Remember Deketeke
Herald Correspondent
CEMENT supply is poised to improve following a US$20 million rehabilitation of the Khayah clinker kiln, which resumed operations earlier this month after being idle for 26 months, Industry and Commerce Minister Mangaliso Ndlovu said yesterday.
Minister Ndlovu explained that a clinker kiln, or cement kiln, is crucial in cement manufacturing, using intense heat of around 1 600 degrees Celsius in a large rotating furnace to transform raw materials like limestone and clay into clinker, the hard nodules that serve as the foundation for cement.
“This kiln behind me had not been working for the last 26 months, and they have invested no less than US$20 million to repair it,” he said.
“They switched it on last Saturday after a combination of breakdowns, maintenance shutdowns and border delays created a severe supply bottleneck in recent weeks.”
Minister Ndlovu said the kiln was still warming up, but its restoration was a significant step towards meeting national cement demand.
The supply strain had been triggered by several concurrent factors, including a breakdown at PPC’s Harare plant, scheduled maintenance at Sino Cement in Kwekwe, and a two-week disruption in clinker imports from Zambia. In addition, an audit process at the border further slowed inflows.
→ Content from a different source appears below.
A fitted model's guesses for possibly hypothetical materials (not simulated directly).

With ML-DFT (r2SCAN), we obtain for calcium metaphosphate (CaP2O6) (C2/c) a hole mass of 4.4 m_e. With ML-DFT (r2SCAN), we obtain for Na5PaS5 (C2/m) a hole mass of 2.95 m_e. Calculations on Sr2CeMoO6 (I4/m) with ML-r2SCAN+U yield a hole mass of 5.1 m_e. With ML-r2SCAN+rVV10, we obtain for PtSnO4(CO2) (I4/m) a hole mass of 4.8 m_e. Calculations on Ag3SbO4 (Cc) with ML-r2SCAN, averaged at 300 K, over all directions yield a mean hole mass of 3.09 mₑ. With ML-r2SCAN+rVV10, we obtain for C13H16Cl2O4 (P-1) a hole mass of 11.9 m_e. Calculations on C14H12BrNO (P2_1) with ML-r2SCAN+rVV10 yield a hole mass of 8.2 m_e. Calculations on Sr4Te3S4 (C2/m) with ML-r2SCAN+rVV10 yield a hole mass of 0.92 m_e. With ML-r2SCAN+rVV10, we obtain for Rb3Sr2MgBi3Se6S3 (P21/m) a hole mass of 1.13 m_e. Calculations on C24H16HgMn2Se4Ir6Te2 (P-1) with ML-r2SCAN+rVV10 yield a hole mass of 5.6 m_e. Calculations on Gd(TeO3)F (P2_1/m) with ML-DFT (r2SCAN) yield a hole mass of 2.22 m_e. Calculations on K4AgBr5 (I4/m) with ML-r2SCAN+rVV10 yield a hole mass of 3.17 m_e. With ML-DFT (r2SCAN), we obtain for WTe2SO12 (P-1) a hole mass of 3.8 m_e. Calculations on WMo3Se8 (P-6m2) with ML-r2SCAN+rVV10 yield a hole mass of 1.06 m_e. With ML-r2SCAN+rVV10, we obtain for K(NH3)2Cl (C2/c) a hole mass of 6.3 m_e. With ML-r2SCAN+rVV10, we obtain for RbBaUS4 (P1) a hole mass of 4.3 m_e. With ML-r2SCAN+rVV10, we obtain for C11H12N2S (R3m) a hole mass of 8.0 m_e. With ML-DFT (r2SCAN), we obtain for Na2Y2PaS6 (C2/m) a hole mass of 38 m_e. Calculations on DyNpO4 (P4/mmm) with ML-DFT (r2SCAN) yield a hole mass of 3.17 m_e. With ML-DFT (r2SCAN), we obtain for YMg3As3 (R-3) a hole mass of 0.47 m_e. Calculations on K2Ba2UO6 (C2/m) with ML-DFT (r2SCAN) yield a hole mass of 4.2 m_e. Calculations on olivine-type CaMnGeO4 with ML-r2SCAN+U yield a hole mass of 10.3 m_e. With ML-r2SCAN+U, we obtain for TlCrF4 (C2/c) a hole mass of 4.1 m_e. With ML-DFT (r2SCAN), we obtain for K3Ce2AgS6 (I-42d) a hole mass of 3.3 m_e. Calculations on NaSrNbH6 (Cm) with ML-DFT (r2SCAN) yield a hole mass of 3.09 m_e. With ML-r2SCAN+rVV10, we obtain for AlPRuO7 (P1) a hole mass of 7.3 m_e. With ML-r2SCAN+rVV10, we obtain for LaCuMgTe3 (P2_1/m) a hole mass of 0.62 m_e. With ML-r2SCAN+U, we obtain for CuB4O7 (Cmcm) a hole mass of 6.0 m_e. Calculations on BiMnSO6 (P4_2nm) with ML-r2SCAN+U yield a hole mass of 2.05 m_e. With ML-DFT (r2SCAN), we obtain for Lu2Cu4O5 (P2_1/m) a hole mass of 3.16 m_e. Calculations on Co2Cl3F3 (Cmmm) with ML-r2SCAN+U yield a hole mass of 1.54 m_e. With ML-DFT (r2SCAN), we obtain for Cd8Cu8Sn7GeO32 (Imma) a hole mass of 6.4 m_e.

“All these issues converged, leading to the huge supply bottleneck we experienced,” he said.
Minister Ndlovu highlighted that the situation resulted in price increases for available products, prompting the decision to open imports, despite the higher transport costs involved.

However, he said this was not a permanent solution. “A permanent solution is when we develop our own capabilities,” he stated.
A bag of cement now costs between US$16 and US$22, depending on location. Cement generally should be produced very close to users and customers to keep costs down. While PPC has resumed full production, Minister Ndlovu expressed concern over retailers inflating prices downstream. He warned that action would be taken against importers abusing price-stabilisation permits.
“If you have an import permit designed to stabilise prices and inflate cement prices, you will not be able to obtain a permit in the future,” he said.
Minister Ndlovu acknowledged that, although the revived kiln will supply Khayah’s own clinker needs, national demand exceeds current domestic clinker production capacity.
“Most companies are millers; they buy clinker and mill it into cement,” he explained.
Discussions are underway for a new clinker manufacturing plant as a national strategic investment, requiring an investment of between US$150 million and US$200 million.
Minister Ndlovu noted that two newly opened milling plants in Hwange and one in Mashonaland West have already closed due to a lack of clinker, highlighting the urgency for additional kilns.
“Cement consists of 60 to 80 percent clinker,” he stated.
“If we get a third or fourth kiln, we will be well positioned as a country.”

PPC sales manager Mr Nkosana Mapuma said the firm has maintained consistent production and doesn’t intend to create shortages.
“We are currently producing cement, and there is plenty in our warehouse,” he noted.
“We are committed to ensuring that there is ample supply in the market.”
Khayah Cement’s corporate rescue practitioner, Mr Bulisa Mbano, expressed optimism, stating that the rescue mission would be a turning point for the company, which has struggled with debt and operational inefficiencies.
“The positive is that all creditors will be paid down, providing immediate relief and enabling us to focus on growth,” said Mr Mbano.
The US$20 million investment in the clinker kiln is expected to be a game changer for the cement industry.